Tuesday, June 13, 2023

Kansas Wheat Harvest Will Be The Smallest Since 1957 And US Corn Is Being Absolutely Devastated By Drought

Kansas Wheat Harvest Will Be The Smallest Since 1957 And US Corn Is Being Absolutely Devastated By Drought



Significantly higher food prices are coming, because U.S. food production is going to be way below normal levels this year. 

That is really bad news, because food prices are already absurdly high.  In some cases, people are paying as much for a full shopping cart full of food as they did for a used vehicle in the old days.  I wish that I was exaggerating, but I am not.  Unfortunately, food prices are only going to go higher because farmers and ranchers are being hit extremely hard from coast to coast. For example, it is being reported that wheat farmers in Kansas “will reap their smallest harvest in more than 60 years”…

Kansas has been called the country’s breadbasket. Now, wheat farmers in the state will reap their smallest harvest in more than 60 years.

This will go directly down the chain, from farmers to consumers at the grocery store.

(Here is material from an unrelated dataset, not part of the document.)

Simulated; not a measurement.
{"kind": "a ferroelectric domain wall in a random alloy", "material": "Al₀.₅₈₃Y₀.₄₁₇N", "phase": "wurtzite (P6₃mc), whose non-polar parent has flat hexagonal layers. That phase is assumed, and needn't be the stable one, nor switch in practice", "condition": "on its own relaxed lattice", "wall": "180° wall on (10-10), the zigzag inversion boundary IDB*", "method": "Plane-wave PAW DFT at 0 K, with no applied field and no zero-point energy, in the DFT code, whose builds are named with the runs below. The main method is r²SCAN+rVV10, on whose forces the structures were relaxed. The periodic cell has 216 sites and two walls, and is 27 Å long. It holds one random arrangement (number 3), with the guests spread evenly over the planes, and its lattice is the single domain's, relaxed in the host's shape. The wall's energy is the mean of four walls, from two cells in which the domains have changed places, so that the alloy's local preference for either domain cancels. One wall was then put at four places, 3.0 Å apart, which climbing elastic bands join, with the wall held flat, so that all the rows of atoms in one plane reverse together. A wall that moves row by row meets lower barriers. The learned potential PET-MAD proposed starts and steps. It relaxed 6 shaken copies of each single domain, 11 of each place of the wall and several starting paths for each band, and DFT tried the lowest. A copy of a single domain in which a row had reversed wasn't counted, though in a rich alloy one can be lower. The values in r²SCAN, PBEsol, LDA and HSE06 are single points on the main method's structures, stretched as each one's lattice of the pure host is, which tend to agree better than separate relaxations would. The DFT code's energies are on a shifted 2×2×1 k-mesh, at a cutoff of 540 eV (510 in HSE06). Its search for lower electronic states was on for each of those points, which were closed shells, without spin.", "numerical_checks": "One arrangement in a small cell is only a sample. Along one series of AlScN the wall's energy strayed from a smooth trend by up to about 20%. Barriers hold only for the cell that is named, since in AlN eight lone defects' effects on one changed by 100% of their mean size, on average, in a cell of twice the area.", "series": ["The 180° wall on (10-10), the zigzag inversion boundary IDB*, in AlN alloyed with Y, in arrangement 3, changing the share of its Al that is replaced", "The 180° wall on (10-10), the zigzag inversion boundary IDB*, in AlN with about 42% of its Al replaced, in arrangement 3, changing the guests"], "lab_check": "No measured barrier or binding energy was found, nor any directly measured wall energy, so those are unchecked. The main method met five of six marks on walls' structure and gap, which were set beforehand. At GaN's (10-10) wall one domain's Ga layers lie 7.5 pm along c from the other's N layers, against a measured 8 ± 1 (7% less), and the wall expands by 4.7 pm, against 0 ± 4, which is the miss (1.7% of the planes' spacing; Labat et al., doi:10.1021/acsnano.5b03857). That plane is lower than (11-20), as is seen. The gap there is unchanged within 0.4%, where luminescence suggests a fall of 0.55% (arXiv:1607.04036). That met its mark only barely, so small changes of a gap shouldn't be trusted. In GaN with 31% Sc, the steps between facing columns are 2% larger for the metals, and 15% smaller for N, than those imaged in a film that its authors modelled at that share (arXiv:2312.08645).", "wall_energy_mJ_per_m2": {"r²SCAN+rVV10": 167, "r²SCAN": 158, "PBEsol": 152, "LDA": 162, "HSE06": 153}, "mean_barrier_of_the_three_steps_in_both_directions_mJ_per_m2": {"r²SCAN+rVV10": 306, "r²SCAN": 306, "PBEsol": 273, "LDA": 288, "HSE06": 302}, "agreement": "The methods agree on the sign of the wall's energy, and span 9% of the largest value. The methods agree on the sign of the mean barrier to one step of the wall, and span 11% of the largest value.", "frame": "The wall lies in the xy plane, with the domain A above it and B below, and a step moves it upwards, so that B grows. From the non-polar parent, A's cations are shifted against its anions towards +x, and B's towards −x, and at a 90° wall both towards +z as well. A row is a line of atoms along x.", "steps": [{"band": 1, "cations_in_the_rows_that_reverse": {"Y": 5, "Al": 7}, "barrier_upwards_and_downwards_eV": {"r²SCAN+rVV10": [1.581, 1.399], "r²SCAN": [1.57, 1.405], "PBEsol": [1.433, 1.265], "LDA": [1.516, 1.32], "HSE06": [1.543, 1.388]}}, {"band": 2, "cations_in_the_rows_that_reverse": {"Y": 5, "Al": 7}, "barrier_upwards_and_downwards_eV": {"r²SCAN+rVV10": [2.112, 2.821], "r²SCAN": [2.129, 2.827], "PBEsol": [1.89, 2.564], "LDA": [1.96, 2.65], "HSE06": [2.091, 2.823]}}, {"band": 3, "cations_in_the_rows_that_reverse": {"Al": 7, "Y": 5}, "barrier_upwards_and_downwards_eV": {"r²SCAN+rVV10": [1.82, 2.435], "r²SCAN": [1.819, 2.438], "PBEsol": [1.609, 2.157], "LDA": [1.66, 2.236], "HSE06": [1.784, 2.389]}}], "in_r²SCAN+rVV10": {"lattice_Å": {"a": 3.412, "c": 5.19}, "shift_between_the_domains_as_a_share_of_the_pure_host's": 0.896, "wall's_area_in_the_cell_Å2": 106.2, "pure_host's_wall_energy_mJ_per_m2": 257, "bonds_and_charges": {"about": "An ion's neighbours are the counter-ions within 1.27 times the mean of its three shortest bonds.", "in_a_single_domain": {"Y": {"ions_by_number_of_neighbours": {"4": 29, "5": 16}, "shortest_mean_longest_bond_Å": [2.128, 2.283, 2.831], "least_and_most_Bader_charge": [1.92, 2.03]}, "N": {"least_and_most_Bader_charge": [-2.49, -1.86]}, "Al": {"ions_by_number_of_neighbours": {"4": 63}, "shortest_mean_longest_bond_Å": [1.826, 1.936, 2.186], "least_and_most_Bader_charge": [2.45, 2.5]}}, "within_2.9_Å_of_the_walls": {"Y": {"ions_by_number_of_neighbours": {"4": 14, "5": 6}, "shortest_mean_longest_bond_Å": [2.122, 2.266, 2.739], "least_and_most_Bader_charge": [1.92, 2.04]}, "N": {"least_and_most_Bader_charge": [-2.5, -2.03]}, "Al": {"ions_by_number_of_neighbours": {"4": 28}, "shortest_mean_longest_bond_Å": [1.814, 1.929, 2.12], "least_and_most_Bader_charge": [2.45, 2.5]}}}}, "gap_on_the_k-mesh,_which_misses_Γ,_in_a_single_domain_and_with_the_walls_eV": {"r²SCAN+rVV10": [2.96, 3.01], "HSE06": [3.71, 3.81]}, "structure_in_r²SCAN+rVV10": {"about": "The atoms within 2.9 Å of the plane where the domains were joined, in Å.", "cell": [[10.38, 0.0, 0.0], [0.0, 10.235, 0.0], [-0.245, 1.169, 26.646]], "atoms": ["Y -0.166 6.714 -1.998", "N 2.784 6.862 -1.850", "Y -0.073 0.186 -2.108", "N 2.781 -0.199 -2.163", "Al -0.482 3.501 -1.908", "N 2.968 3.720 -1.912", "Al 4.758 6.937 -1.891", "N 7.992 6.532 -2.169", "Al 4.747 -0.162 -1.933", "N 8.089 0.326 -1.763", "Y 5.116 3.608 -1.959", "N 7.895 3.449 -1.753", "Al 2.305 8.586 -1.019", "N 0.352 8.590 -0.970", "Y 2.710 1.741 -0.977", "N 0.484 2.066 -1.296", "Al 2.246 5.082 -0.956", "N 0.304 4.924 -0.919", "Y 7.478 8.505 -1.098", "N 5.213 8.544 -0.908", "Al 7.337 1.796 -0.953", "N 5.262 1.473 -0.972", "Al 7.404 5.174 -1.025", "N 5.486 5.522 -0.931", "Y 0.272 8.685 1.215", "N 2.533 8.855 0.904", "Y 0.185 1.828 0.875", "N 2.425 1.672 1.230", "Al 0.379 5.060 0.979", "N 2.286 4.867 0.956", "Al 5.487 8.567 1.055", "N 7.453 8.526 1.076", "Al 5.418 1.752 0.917", "N 7.344 2.017 0.900", "Al 5.547 5.192 0.919", "N 7.424 5.007 0.845", "Al 3.020 10.326 2.045", "N -0.340 10.532 2.368", "Al 2.957 3.341 1.860", "N -0.472 3.646 1.772", "Y 2.928 6.844 1.832", "N -0.017 6.625 1.972", "Y 7.814 10.453 2.076", "N 4.989 10.330 2.048", "Al 8.046 3.538 1.785", "N 4.833 3.475 1.535", "Y 8.016 6.649 2.106", "N 5.214 6.850 2.008"]}, "run_times": ["r²SCAN+rVV10 relaxation of the unit cell, with starts or steps proposed by the learned potential PET-MAD, and its Berry phases (4 atoms): 26 s on 8 vCPUs (AMD EPYC).", "r²SCAN+rVV10 relaxations and elastic bands of a clean wall in the DFT code, with starts or steps proposed by the learned potential PET-MAD (36 atoms): 259 s on 8 vCPUs (AMD EPYC).", "r²SCAN+rVV10 single points, with a search for lower electronic states (36 atoms): 39 s on 8 vCPUs (AMD EPYC).", "r²SCAN+rVV10 relaxations of the alloy's two single domains, in the DFT code, with starts or steps proposed by the learned potential PET-MAD (216 atoms): 779 s on 16 vCPUs (AMD EPYC).", "r²SCAN+rVV10 relaxations of the alloy with the wall at one place, in the DFT code, with starts or steps proposed by the learned potential PET-MAD, 5 runs (216 atoms): 259 to 477 s each on 16 vCPUs (AMD EPYC, Intel Xeon).", "r²SCAN+rVV10 elastic bands of one step of the wall, in the DFT code, with starts or steps proposed by the learned potential PET-MAD, 3 runs (216 atoms): 1,508 to 3,177 s each on 16 vCPUs (AMD EPYC).", "r²SCAN+rVV10 single points, with a search for lower electronic states (216 atoms): 1,418 s on 16 vCPUs (AMD EPYC).", "r²SCAN relaxation of the unit cell, with starts or steps proposed by the learned potential PET-MAD, and its Berry phases (4 atoms): 22 s on 8 vCPUs (AMD EPYC).", "r²SCAN single points, with a search for lower electronic states (216 atoms): 1,280 s on 16 vCPUs (AMD EPYC).", "PBEsol relaxation of the unit cell, with starts or steps proposed by the learned potential PET-MAD, and its Berry phases (4 atoms): 20 s on 8 vCPUs (AMD EPYC).", "PBEsol single points, with a search for lower electronic states (216 atoms): 440 s on 16 vCPUs (AMD EPYC).", "LDA relaxation of the unit cell, with starts or steps proposed by the learned potential PET-MAD, and its Berry phases (4 atoms): 17 s on 8 vCPUs (AMD EPYC).", "LDA single points, with a search for lower electronic states (216 atoms): 309 s on 16 vCPUs (AMD EPYC).", "HSE06 relaxation of the unit cell, with starts or steps proposed by the learned potential PET-MAD (4 atoms): 19 s on 8 vCPUs (AMD EPYC).", "HSE06 single points, with a search for lower electronic states (216 atoms): 174 s on one H200."]}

Kansas normally produces more wheat than any other U.S. state by a wide margin.

But now the harvest in that state will be the smallest that we have seen since 1957

For the last two years, a drought has withered a lot of the crop.

Now, this year’s wheat harvest in Kansas is shaping up to be the smallest since 1957. That year, the Eisenhower administration intentionally suppressed wheat production.

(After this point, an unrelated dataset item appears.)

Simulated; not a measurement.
{"formula": "MnCr2Se3S", "space_group": "Cm", "property": "band gap and magnetic moments under pressure", "method": {"name": "r²SCAN, from cells of slightly less and more volume with the shape and atoms relaxed, at 0 K", "program": "dft", "known_error": "In our tests of r²SCAN on nine mostly stiff crystals without moments, the gap's dE/d ln V was on average 1.0 eV from the measured one and its dE/dP 7 meV per GPa, though a soft crystal's error per GPa can be many times that, and those tests say nothing of a magnet's slopes."}, "notes": ["The remaining notes are on the crystal's structure and ground state.", "r²SCAN can choose the wrong magnetic order, or give one to a crystal that really has none."], "caution": "Some of these results are doubtful; see the notes after them.", "structure": {"cell": {"a": 13.469, "b": 3.651, "c": 6.307, "beta": 116.4}, "sites": [["Mn", "2a", 0, 0, 0], ["Cr", "2a", 0.2494, 0, 0.2541], ["Cr", "2a", 0.735, 0, 0.7711], ["Se", "2a", 0.3581, 0, 0.7086], ["Se", "2a", 0.6286, 0, 0.3158], ["Se", "2a", 0.865, 0, 0.2079], ["S", "2a", 0.1357, 0, 0.8337]], "relaxed_in": "r²SCAN", "starting_structure": "a calculated one from the Materials Project"}, "values": {"gap_slope_with_pressure_meV_per_GPa": -7.4, "gap_slope_with_log_volume_eV": 0.47, "least_direct_gap_slope_with_log_volume_eV": 0.73, "log_moment_slope_with_log_volume": 0.35, "hydrostatic_bulk_modulus_GPa": 63.1}, "ground_state": {"method": "r²SCAN", "program": "dft", "energy_above_hull_meV_per_atom": 30, "band_gap_eV": 0.85, "magnetic_order": "antiferromagnetic"}, "notes_on_the_results": {"notes": ["With 2% less and more volume (steps of 0.02 in ln V), and the shape and atoms relaxed, in the same magnetic order, the pressure changes by +1.31 and −1.21 GPa, which is a bulk modulus of 63.1 GPa. Each 1% of volume changes a by 0.39%, b by 0.25% and c by 0.29%, and the angles too.", "The r²SCAN gap changes by −11 meV when squeezed and by +8 meV when stretched, so dE/d ln V is 0.47 eV and dE/dP is −7.4 meV per GPa.", "The least direct gap changes by −16 meV when squeezed and by +13 meV when stretched, so its dE/d ln V is 0.73 eV and its dE/dP is −11.5 meV per GPa.", "The integral of the spin density's size, which is 1.64 μB per atom, changes by −0.71% when squeezed and by +0.70% when stretched, so d ln m/d ln V is 0.35.", "A slope of under 1 eV in the volume is within the method's error, so even its sign is unsure.", "The remaining notes are on the crystal's structure and ground state.", "Without a U, the gap in r²SCAN of a compound with moments on an open d shell can be several times too narrow."]}, "run_times": {"this_property": ["r²SCAN relaxation in a fixed cell, 7 runs (14 atoms, 150 k-points, spin-polarised): from 31 s (3 steps) to 54 s (4 steps) on 16 vCPUs (AMD EPYC), summing to 5.0 min.", "r²SCAN single point with band energies, 3 runs (14 atoms, 150 k-points, bands at 44 k-points, spin-polarised): 23 to 28 s each on 16 vCPUs (AMD EPYC), summing to 75 s.", "Together these used 1.7 vCPU-hours."]}}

There were 166 million people living in the United States in 1957.

Today, there are 331 million people.

So who is going to volunteer to give up eating wheat this year so that others can consume what they normally do?


At this point, things are so bad that we are being told that flour mills in Kansas “will likely have to buy wheat grown in eastern Europe”

Kansas flour mills will likely have to buy wheat grown in eastern Europe.

For decades, Kansas has led the nation in wheat production. The U.S. leads the world in in wheat exports, as well.

This is a major problem.

But can’t we all just eat more corn instead?

After all, corn is already in thousands upon thousands of different products that Americans consume on a regular basis.

Well, it turns out that corn production is being greatly affected by drought as well.  The following comes from a Newsweek article entitled “Corn Prices Set to Soar After Midwest Hit by Worst Drought in 30 Years”

An unusually dry May in the Midwest has raised concerns over this year’s corn crop in the Corn Belt, the region stretching from the panhandle of Texas up to North Dakota and east to Ohio which dominates the country’s corn production.

Extremely dry conditions are being accompanied by unusually hot temperatures, and this combination is causing all sorts of havoc for corn farmers…

The USDA’s National Agricultural Statistics Service recently reported increasingly dry topsoil, poor pasture conditions in Missouri, and limited moisture for newly planted crops.

“We have very high temperatures all the way up through the northern plains of the Midwest, which impacts more than just corn and soybeans—it’s impacting other crops as well,” Curt Covington, senior director of partner relations at AgAmerica, America’s largest nonbank agricultural lender, told Newsweek.